Apparently the place I'm in now has a systematic way of walking since it's so big. It's the Drepung Monastery where the first Dalai Lama lived as the head of 10,000 people. I'm just writing down some notices that I've seen between the Indian and Tibetan Buddhas. Tibetan Buddhas are made with gold paint and often have large eyes - appaerently emblematic of the 5th Dalai Lama. They also have long ears. Along the walls are paintings, often times black with gold outlines and red parts of the figures. In the temple itself are colored pictures of Bodhisattvas and monks in their daily activities with bits of gold paint here and there. If the Buddha doesn't have big eyes they often have a 3rd eye or bindi. They are also always decorated wtih clothes. On the outside the windows have blue, yellow, red and white striped curtains at the very top of the window. The doors are big and wooden with a brass knob and handle in the middle of the door. I love these doors. The Buddha's hair is often blue and they are often wearing elaborate crowns and there is often some kind of arthi made of yak butter in front of the Buddha. Over the place where people sit during the "mass" (not sure what the word is here) are a bunch of long round wreaths that have different colored painted arrows on top of each other with pews to kneel on underneath. (Note that I am no art historian this is just my feeling.)

Yesterday someone came up to us to ask if a place was open or not - in Tibetan. He asked Mathieu and Mathieu had no way to understand but just after he went running off I figured out what he'd asked - surprisingly through my Hindi. Tibetan and Hindi are quite different but they are similar enough to have some of the same words and sound alike enough for me to infer - just like it looks almost as if I can read Tibetan from my Hindi.

-------

PROMPT:
Using the source text on the Drepung Monastery, answer these short questions.
1. What colors are the striped curtains at the very top of the windows?
2. What is the "arthi" in front of the Buddha made of?
3. Through which language did the writer figure out what had been asked in Tibetan?

-------

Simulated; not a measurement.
{"formula": "CaZr4O9", "space_group": "C2/m", "property": "Seebeck coefficient against doping and temperature", "of": {"carriers": "holes"}, "method": {"name": "Boltzmann equation at a constant relaxation time, on r²SCAN's bands with spin–orbit coupling", "program": "The DFT code and BoltzTraP2 26.3.1", "known_error": "In our only tests with gaps over 1 eV in r²SCAN, on three oxides and TiCoSb, whose gaps reach 2.2 eV, it fell short of all 14 measured coefficients, typically by a third."}, "notes": ["BoltzTraP2 interpolated the bands from 97 k-points that symmetry leaves distinct, and misses further points near the edges by about 1 meV.", "Each mass is that of one parabolic band with as many holes and the same conductivity or Seebeck coefficient.", "While one sign of carrier conducts, the coefficient depends on how the relaxation time changes with energy, and not on its length. The second set of values has scattering in proportion to the density of states, which in doped crystals missed measurements by more, nearly always falling short, and sometimes had the wrong sign.", "Doping only moves the Fermi level in the static crystal's bands, which is crude at 10²¹ per cm³. Phonon drag and polarons are left out, and whether the crystal can be so doped or so heated isn't calculated.", "The remaining notes are on the crystal's structure and ground state.", "The gap in r²SCAN is typically 20 to 30% too narrow, by our tests."], "caution": "Some of these results are doubtful; see the notes after them.", "values": {"net_doping_per_cm3": [1e+18, 1e+19, 1e+20, 1e+21], "seebeck_coefficient_microvolt_per_K": {"300 K": [587, 389, 200, 95], "600 K": [735, 537, 344, 182], "900 K": [815, 617, 420, 236]}, "seebeck_coefficient_with_scattering_by_density_of_states_microvolt_per_K": {"300 K": [537, 338, 140, -20], "600 K": [645, 447, 250, 81], "900 K": [721, 522, 326, 147]}, "seebeck_coefficient_by_axis_microvolt_per_K": {"best conducting": {"300 K": [567, 369, 174, 123], "600 K": [759, 562, 367, 194], "900 K": [822, 624, 427, 237]}, "second": {"300 K": [613, 416, 229, 49], "600 K": [702, 504, 310, 157], "900 K": [794, 596, 401, 224]}, "third": {"300 K": [780, 582, 379, 174], "600 K": [844, 646, 448, 251], "900 K": [909, 711, 513, 318]}}, "conductivity_over_relaxation_time_1e18_per_ohm_m_s": {"300 K": [0.0059, 0.058, 0.5, 2.2], "600 K": [0.0026, 0.026, 0.25, 2.0], "900 K": [0.0019, 0.019, 0.19, 1.7]}, "conductivity_over_relaxation_time_by_axis_1e18_per_ohm_m_s": {"best conducting": {"300 K": [0.01, 0.1, 0.85, 3.8], "600 K": [0.004, 0.04, 0.39, 3.4], "900 K": [0.0031, 0.031, 0.31, 2.9]}, "second": {"300 K": [0.0071, 0.07, 0.63, 2.7], "600 K": [0.0037, 0.037, 0.34, 2.3], "900 K": [0.0023, 0.023, 0.23, 1.9]}, "third": {"300 K": [0.00015, 0.0015, 0.017, 0.23], "600 K": [0.00022, 0.0022, 0.022, 0.23], "900 K": [0.00025, 0.0025, 0.026, 0.26]}}, "fermi_level_below_the_valence_band_top_eV": {"300 K": [-0.13, -0.07, -0.01, 0.08], "600 K": [-0.34, -0.22, -0.09, 0.04], "900 K": [-0.56, -0.38, -0.2, -0.01]}, "conductivity_mass_in_electron_masses": {"300 K": [4.8, 4.9, 5.6, 13], "600 K": [11, 11, 11, 14], "900 K": [15, 15, 15, 17]}, "seebeck_mass_in_electron_masses": {"300 K": [2.1, 2.1, 2.1, 3.4], "600 K": [3.2, 3.3, 3.3, 4.1], "900 K": [4.0, 4.0, 4.1, 4.4]}, "highest_power_factor_over_relaxation_time_1e10_W_per_m_K2_s": {"300 K": 2.0, "600 K": 6.5, "900 K": 9.5}, "doping_at_that_power_factor_per_cm3": {"300 K": 1e+20, "600 K": 1e+21, "900 K": 1e+21}, "seebeck_coefficient_at_that_power_factor_microvolt_per_K": {"300 K": 180, "600 K": 182, "900 K": 236}, "gap_of_these_bands_eV": 2.38}, "structure": {"cell": {"a": 32.681, "b": 3.473, "c": 6.134, "beta": 92.28}, "sites": [["Ca", "2a", 0, 0, 0], ["Ca", "2d", 0, 0.5, 0.5], ["Zr", "4i", 0.0873, 0, 0.6688], ["Zr", "4i", 0.1919, 0, 0.3962], ["Zr", "4i", 0.2934, 0, 0.1161], ["Zr", "4i", 0.3951, 0, 0.8257], ["O", "4i", 0.0263, 0, 0.6928], ["O", "4i", 0.0727, 0, 0.0606], ["O", "4i", 0.1286, 0, 0.3949], ["O", "4i", 0.182, 0, 0.7578], ["O", "4i", 0.2301, 0, 0.1196], ["O", "4i", 0.2842, 0, 0.4764], ["O", "4i", 0.3314, 0, 0.8397], ["O", "4i", 0.39, 0, 0.1828], ["O", "4i", 0.4318, 0, 0.5612]], "relaxed_in": "r²SCAN", "starting_structure": "a calculated one from the Alexandria database"}, "ground_state": {"method": "r²SCAN", "program": "dft", "energy_above_hull_meV_per_atom": 102, "magnetic_order": "none"}, "notes_on_the_results": {"notes": ["The bands have a gap of 2.38 eV, against a gap of 2.38 eV without spin–orbit coupling.", "Within 0.3 eV of their top, the valence bands have maxima at Γ (one valley), at the zone-boundary point k = (1, 0, 0) (one valley, 0.13 eV lower), at Γ (one valley, 0.26 eV lower) and at a point near k = (0, 0.26, 0.5) (2 valleys, 0.29 eV lower). Here k is in the reciprocal axes of the conventional cell. Valleys with a barrier of under 15 meV between them count as one.", "The values without an axis are for grains of all orientations side by side. In so low a symmetry the axes are the conductivity's principal ones, which are found anew at each doping and temperature. It can conduct under 5% as well along the third as it does at best, so the coefficient there is of little use.", "The highest power factor is sought among the dopings of 10¹⁷ to 10²¹ per cm³ that give the coefficient the carriers' own sign, and leave the Fermi level within 0.5 eV of the gap. At 600 and 900 K it is still rising at one of those limits.", "The remaining notes are on the crystal's structure and ground state.", "Another structure of this formula, one from the Materials Project in space group C2/c, lies 98 meV per atom below the crystal."]}, "run_times": {"this_property": ["r²SCAN+SOC single point with band energies, 2 runs (28 atoms, 49 k-points): 27 s (bands at 43 k-points) and 76 s (bands at 82 k-points) on 16 vCPUs.", "BoltzTraP2, band interpolation and Boltzmann transport (28 atoms, 18 bands, 97 irreducible k-points): 6 s on 4 vCPUs (AMD EPYC).", "BoltzTraP2, band interpolation and search for valleys (28 atoms, 18 bands, 97 irreducible k-points): 3 s on 4 vCPUs (AMD EPYC).", "Together these used 28 vCPU-minutes."]}}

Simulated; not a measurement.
{"material": "Hf₅Sn₃ on AlSb(001)", "family": "metallic compounds on III–V and II–VI semiconductors", "design": {"semiconductor": "AlSb", "face": "(001)", "contact": "Hf5Sn3"}, "name": "Hf₅Sn₃ on AlSb(001)", "semiconductor": "AlSb", "semiconductor_face": "(001)", "contact": "Hf5Sn3", "contact_structure": "relaxed from COD 1523285", "contact_space_group": "P6_3/mcm", "spin": "none, so any magnetic order is left out", "terminating_element": null, "segregated_element": null, "method": "Periodic cells of alternating semiconductor and contact, each with two interfaces and its own orientation of the contact, which takes the strain. The learned potential PET-MAD chose each cell's endings and arrangement. Our DFT code then relaxed all but the semiconductor's middle in r²SCAN (PAW, 480 eV). A barrier joins r²SCAN's Fermi level to the bulk's HSE06 band edges through the electrostatic potential in that middle, with spin–orbit coupling in the valence edge. It and the interface energy are means of the cell's two interfaces. The interface energy is against the bulk semiconductor and the strained contact, whose strain energy is the learned potential's, at the chemical potentials given, which are in the middle of any range that is left free, and against the pure element for any added atoms. That with no reservoir has each cell at the potentials that favour it least, of those that the two crystals allow. A relaxation has settled once its forces are under 0.12 eV/Å and the next step promises under 0.03 eV, or once they are under 0.35 eV/Å and two steps have gained under 0.03 eV.", "check_against_measurements": {"summary": "This method failed its comparison with measurements on such contacts. Against 47 published barriers of cleanly laid contacts on III–V crystals, nearly all pure metals and two on an antimony-covered face, it was 0.30 eV off (root mean square), and 0.19 eV too low on average. The difference between two contacts on one crystal was 0.22 eV off, which is worse than the 0.17 eV of predicting none, though the difference between two semiconductors under one metal did beat that. These compounds, the ordered alloys and interface energies are unchecked. So these values are this method's, and aren't known to be a real contact's.", "properties": {}}, "notes": ["every interface is clean and at 0 K; the search lets the outer 3 to 4 Å of each crystal mix, which for a reactive metal can take up most or all of the contact, as that may be only 11 Å thick", "the search is short and can miss the lowest arrangement, and the barriers have no image lowering or band bending", "the k-mesh is shifted to leave out the zone's centre, so states at a band's very edge aren't sampled; a negative barrier means that the Fermi level lies in the band, and its size is rough", "VASP supplied the band edges' small steps from the k-mesh to the true extrema, and the spin–orbit shift"], "caution": "Some of these results are doubtful; see the notes after them.", "electron_barrier_eV": 0.99, "hole_barrier_eV": 0.58, "hse06_band_gap_eV": 1.57, "interface_energy_J_per_m2": 0.59, "interface_energy_with_no_reservoir_J_per_m2": 0.97, "values_are": "means over the cells", "cells_without_a_result": 0, "barrier_standard_error_eV": 0.14, "barrier_standard_error_is": "from the difference between a cell's two interfaces", "chemical_potentials_against_the_elements_eV": {"Al": -0.27, "Sb": -0.27, "Hf": -0.38, "Sn": -0.64}, "cells": [{"contact_face": "(11-21)", "contact_strains_percent": [-2.5, -5.1], "area_angstrom2": 95.5, "formula": "Al41Hf40Sb46Sn18", "electron_barrier_eV": 1.0, "hole_barrier_eV": 0.57, "interface_energy_J_per_m2": 0.52, "rough_electron_barriers_at_the_semiconductors_upper_and_lower_faces_from_the_field_in_its_middle_eV": [1.21, 0.78], "k_mesh": [4, 4, 1], "largest_force_eV_per_angstrom": 0.117, "relaxation_settled": true, "thickest_mixed_layer_angstrom": 1.0, "contact_atoms": 58, "contact_atoms_over_3.6_angstrom_from_the_semiconductors": 30, "structure_from_the_learned_potential": {"lattice_angstrom": [[4.37, 8.74, 0.0], [-8.74, 4.37, 0.0], [3.979, 3.177, 38.696]], "species": ["Sn", "Sn", "Sn", "Hf", "Hf", "Sn", "Sn", "Sn", "Hf", "Hf", "Hf", "Hf", "Hf", "Hf", "Hf", "Hf", "Sb", "Sb", "Sb", "Sb", "Hf", "Sb", "Sb", "Al", "Al", "Al", "Al", "Al", "Sb", "Sb", "Sb", "Sb", "Sb", "Al", "Al", "Al", "Al", "Al", "Sb", "Sb", "Sb", "Sb", "Sb", "Al", "Al", "Al", "Al", "Al", "Sb", "Sb", "Sb", "Sb", "Sb", "Al", "Al", "Al", "Al", "Al", "Sb", "Sb", "Sb", "Sb", "Sb", "Al", "Al", "Al", "Al", "Al", "Sb", "Sb", "Sb", "Sb", "Sb", "Al", "Al", "Al", "Al", "Al", "Sb", "Sb", "Sb", "Sb", "Sb", "Al", "Al", "Al", "Al", "Al", "Sb", "Sb", "Sb", "Sb", "Sb", "Al", "Al", "Al", "Al", "Sb", "Hf", "Al", "Sb", "Sb", "Al", "Sb", "Sb", "Hf", "Hf", "Hf", "Hf", "Hf", "Hf", "Hf", "Hf", "Sn", "Sn", "Sn", "Hf", "Hf", "Sn", "Sn", "Sn", "Hf", "Hf", "Hf", "Hf", "Hf", "Hf", "Hf", "Hf", "Sn", "Sn", "Sn", "Hf", "Hf", "Sn", "Sn", "Sn", "Hf", "Hf", "Hf", "Hf", "Hf", "Hf", "Hf", "Hf"], "cartesian_positions_angstrom": [[-0.956, 8.08, -17.304], [-0.04, 1.13, -17.228], [2.723, 6.006, -16.967], [1.037, 3.707, -16.684], [-3.297, 9.538, -16.658], [-4.935, 7.168, -16.534], [-1.45, 5.137, -16.169], [-6.592, 3.445, -16.104], [-4.09, 4.49, -15.477], [-0.377, 9.922, -15.201], [-1.713, 2.229, -15.166], [0.777, 6.803, -15.08], [3.781, 7.778, -14.98], [-7.05, 6.054, -14.8], [-2.499, 7.436, -14.75], [-5.708, 8.983, -14.297], [0.242, 4.083, -13.79], [-3.172, 10.109, -13.698], [-4.542, 6.345, -13.097], [-3.659, 2.87, -13.086], [-6.342, 3.895, -13.021], [-0.332, 0.8, -12.801], [-0.36, 8.014, -12.77], [2.199, 6.965, -12.355], [-6.865, 6.622, -11.704], [-2.336, 6.651, -11.52], [-1.445, 10.371, -11.551], [-2.0, 2.119, -11.167], [2.168, 4.599, -10.376], [-6.52, 4.342, -10.102], [-2.074, 4.471, -9.994], [2.098, 8.522, -9.98], [-2.318, 8.642, -9.76], [-4.362, 13.075, -8.556], [0.142, 4.419, -8.55], [-4.35, 4.402, -8.521], [-4.603, 8.802, -8.498], [-0.048, 8.657, -8.383], [-4.362, 2.196, -6.979], [-4.395, 6.585, -6.976], [-4.389, 10.949, -6.942], [0.021, 2.188, -7.027], [0.019, 6.492, -6.892], [2.185, 6.555, -5.408], [-2.185, 2.185, -5.408], [-2.185, 6.555, -5.408], [-2.185, 10.925, -5.408], [-6.555, 6.555, -5.408], [2.185, 8.74, -3.863], [-2.185, 4.37, -3.863], [-2.185, 8.74, -3.863], [-6.555, 4.37, -3.863], [2.185, 4.37, -3.863], [-4.37, 8.74, -2.318], [0.0, 0.0, -2.318], [0.0, 4.37, -2.318], [0.0, 8.74, -2.318], [-4.37, 4.37, -2.318], [-4.37, 10.925, -0.772], [0.0, 2.185, -0.772], [0.0, 6.555, -0.772], [-4.37, 2.185, -0.772], [-4.37, 6.555, -0.772], [-2.185, 6.555, 0.772], [-2.185, 10.925, 0.772], [-6.555, 6.555, 0.772], [2.185, 6.555, 0.772], [-2.185, 2.185, 0.772], [-2.185, 8.74, 2.318], [-6.555, 4.37, 2.318], [2.185, 4.37, 2.318], [2.185, 8.74, 2.318], [-2.185, 4.37, 2.318], [0.0, 4.37, 3.863], [0.0, 8.74, 3.863], [-4.37, 4.37, 3.863], [-4.37, 8.74, 3.863], [-4.37, 13.11, 3.863], [0.0, 6.555, 5.408], [-4.37, 2.185, 5.408], [-4.37, 6.555, 5.408], [-4.37, 10.925, 5.408], [0.0, 2.185, 5.408], [-6.536, 6.666, 7.054], [2.198, 6.505, 6.881], [-2.183, 2.275, 6.969], [-2.234, 6.49, 6.903], [-2.169, 10.922, 6.981], [2.137, 8.691, 8.322], [-2.293, 8.659, 8.375], [-2.267, 4.43, 8.586], [-6.309, 4.394, 8.588], [2.185, 4.518, 8.646], [-0.054, 7.896, 9.659], [-4.379, 13.038, 9.855], [-0.094, 5.104, 10.236], [-4.283, 8.877, 10.229], [-1.164, 2.242, 10.872], [-3.762, 3.648, 11.082], [-6.384, 4.552, 11.338], [-0.843, 9.9, 11.356], [-6.947, 7.237, 11.558], [-3.678, 11.089, 11.616], [-2.826, 6.155, 11.965], [2.529, 7.637, 12.032], [-0.142, 7.114, 12.476], [-3.038, 8.762, 13.028], [-2.832, 1.451, 13.078], [-0.592, 4.007, 13.101], [0.295, 0.637, 13.155], [-6.114, 9.33, 13.253], [-5.407, 6.013, 13.651], [-5.906, 2.997, 13.658], [-3.317, 3.975, 14.378], [-4.093, 11.018, 14.556], [-0.599, 9.03, 14.755], [-2.176, 6.602, 14.921], [2.146, 8.068, 14.97], [0.557, 5.676, 15.096], [-1.042, 1.901, 15.416], [-4.556, 8.022, 15.542], [-7.242, 7.316, 16.076], [-7.834, 4.122, 16.62], [-4.759, 5.093, 16.679], [-5.816, 10.331, 16.76], [-1.531, 4.461, 16.702], [-2.44, 9.739, 16.844], [-3.769, 1.982, 16.775], [-0.03, 7.524, 17.443], 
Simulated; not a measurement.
{"material": "BeCu on ZnO(10-10)", "family": "contacts to zinc oxide and gallium oxide", "design": {"semiconductor": "ZnO", "face": "(10-10)", "contact": "BeCu"}, "name": "BeCu on ZnO(10-10)", "semiconductor": "ZnO", "semiconductor_face": "(10-10)", "contact": "BeCu", "contact_structure": "relaxed from COD 9008807", "contact_space_group": "Pm-3m", "spin": "none, so any magnetic order is left out", "terminating_element": null, "segregated_element": null, "method": "Periodic cells of alternating semiconductor and contact, each with two interfaces and its own orientation of the contact, which takes the strain. The learned potential PET-MAD chose each cell's endings and arrangement. Our DFT code then relaxed all but the semiconductor's middle in r²SCAN (PAW, 480 eV). A barrier joins r²SCAN's Fermi level to the bulk's HSE06 band edges through the electrostatic potential in that middle, with spin–orbit coupling in the valence edge. It and the interface energy are means of the cell's two interfaces. The interface energy is against the bulk semiconductor and the strained contact, whose strain energy is the learned potential's, at the chemical potentials given, which are in the middle of any range that is left free, and against the pure element for any added atoms. That with no reservoir has each cell at the potentials that favour it least, of those that the two crystals allow. A relaxation has settled once its forces are under 0.12 eV/Å and the next step promises under 0.03 eV, or once they are under 0.35 eV/Å and two steps have gained under 0.03 eV.", "check_against_measurements": {"summary": "This method failed its comparison with measurements on such contacts. Against published electron barriers of 28 contacts on ZnO and β-Ga₂O₃, it was 0.57 eV off (root mean square), and 0.28 eV too low on average. The difference between two contacts was 0.75 eV off, which is worse than the 0.25 eV of predicting none, as it makes barriers vary with the metal far more than measured ones do. Compounds and interface energies are unchecked. That comparison came before the search was made to favour stoichiometric faces, and a rerun of most of its cases was still worse than predicting none. The calculated gaps of ZnO and β-Ga₂O₃ are only 2.50 and 4.19 eV, against a measured 3.35 (as quoted in Allen's thesis, University of Canterbury, 2008) and 4.88 (as quoted by Mock et al., Physical Review B 96, 245205, 2017), so hole barriers are probably too low. So these values are this method's, and aren't known to be a real contact's.", "properties": {}}, "notes": ["every interface is clean and at 0 K; the search lets the outer 3 to 4 Å of each crystal mix, which for a reactive metal can take up most or all of the contact, as that may be only 11 Å thick", "the search is short and can miss the lowest arrangement, and the barriers have no image lowering or band bending", "the k-mesh is shifted to leave out the zone's centre, so states at a band's very edge aren't sampled; a negative barrier means that the Fermi level lies in the band, and its size is rough", "VASP supplied the band edges' small steps from the k-mesh to the true extrema, and the spin–orbit shift", "in choosing the cells, any more or less O than a stoichiometric face has was priced at whichever end of the semiconductor's range of chemical potentials favours it least"], "caution": "Some of these results are doubtful; see the notes after them.", "electron_barrier_eV": -0.37, "hole_barrier_eV": 2.87, "hse06_band_gap_eV": 2.5, "interface_energy_J_per_m2": -1.81, "interface_energy_with_no_reservoir_J_per_m2": -0.32, "values_are": "means over the cells", "cells_without_a_result": 0, "barrier_standard_error_eV": 0.2, "barrier_standard_error_is": "from the difference between a cell's two interfaces", "chemical_potentials_against_the_elements_eV": {"Zn": -1.64, "O": -1.64, "Be": -0.11, "Cu": -0.11}, "cells": [{"contact_face": "(100)", "contact_strains_percent": [-2.3, -3.1], "area_angstrom2": 67.7, "formula": "Be47Cu40O65Zn56", "electron_barrier_eV": -0.29, "hole_barrier_eV": 2.79, "interface_energy_J_per_m2": -2.41, "rough_electron_barriers_at_the_semiconductors_upper_and_lower_faces_from_the_field_in_its_middle_eV":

-------

ANSWER BOX:
1. Blue, yellow, red and white.
2. Yak butter.
3. Hindi.